Task statement:
For each line in the data below that has the word "SCAN", copy that line.

____________________

Relaxed structures: Ru

Hydrostatic pressure was applied to Ru. The atoms and the lattice relaxed at each pressure.

Ru (P63/mmc), relaxed in SCAN (VASP):
{"group": "P6_3/mmc", "cell": {"a": 2.697, "c": 4.245}, "sites": [["Ru", "2c", "1/3", "2/3", 0.25]]}

Ru (P63/mmc), at 1.5 GPa, relaxed in PBEsol (Quantum ESPRESSO):
{"group": "P6_3/mmc", "cell": {"a": 2.685, "c": 4.243}, "sites": [["Ru", "2c", "1/3", "2/3", 0.25]]}

Ru (P63/mmc), at 1.5 GPa, relaxed in SCAN (VASP):
{"group": "P6_3/mmc", "cell": {"a": 2.693, "c": 4.239}, "sites": [["Ru", "2c", "1/3", "2/3", 0.25]]}

Ru (P63/mmc), at 3 GPa, relaxed in SCAN (VASP):
{"group": "P6_3/mmc", "cell": {"a": 2.689, "c": 4.234}, "sites": [["Ru", "2c", "1/3", "2/3", 0.25]]}

Ru (P63/mmc), at 4.5 GPa, relaxed in PBEsol (Quantum ESPRESSO):
{"group": "P6_3/mmc", "cell": {"a": 2.677, "c": 4.233}, "sites": [["Ru", "2c", "1/3", "2/3", 0.25]]}

Ru (P63/mmc), at 4.5 GPa, relaxed in LDA (VASP):
{"group": "P6_3/mmc", "cell": {"a": 2.663, "c": 4.208}, "sites": [["Ru", "2c", "1/3", "2/3", 0.25]]}

Ru (P63/mmc), at 4.5 GPa, relaxed in SCAN (VASP):
{"group": "P6_3/mmc", "cell": {"a": 2.685, "c": 4.229}, "sites": [["Ru", "2c", "1/3", "2/3", 0.25]]}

____________________

Response for this exercise:
Ru (P63/mmc), relaxed in SCAN (VASP):
Ru (P63/mmc), at 1.5 GPa, relaxed in SCAN (VASP):
Ru (P63/mmc), at 3 GPa, relaxed in SCAN (VASP):
Ru (P63/mmc), at 4.5 GPa, relaxed in SCAN (VASP):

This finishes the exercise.